# EXERCISE AIM
Return the data below in full. Keep each character unchanged.

━━━ RAW DATA

Relaxed structures: In3GaP3Sb

In In3GaP3Sb, every Sb atom was replaced by As or Bi. Each began in the structure of In3GaP3Sb, and the atoms and the lattice relaxed within its symmetry.

In3GaP3As (Pmm2), relaxed in PBEsol (VASP):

━━━━━━

# ANSWER SPACE
Relaxed structures: In3GaP3Sb

In In3GaP3Sb, every Sb atom was replaced by As or Bi. Each began in the structure of In3GaP3Sb, and the atoms and the lattice relaxed within its symmetry.

In3GaP3As (Pmm2), relaxed in PBEsol (VASP):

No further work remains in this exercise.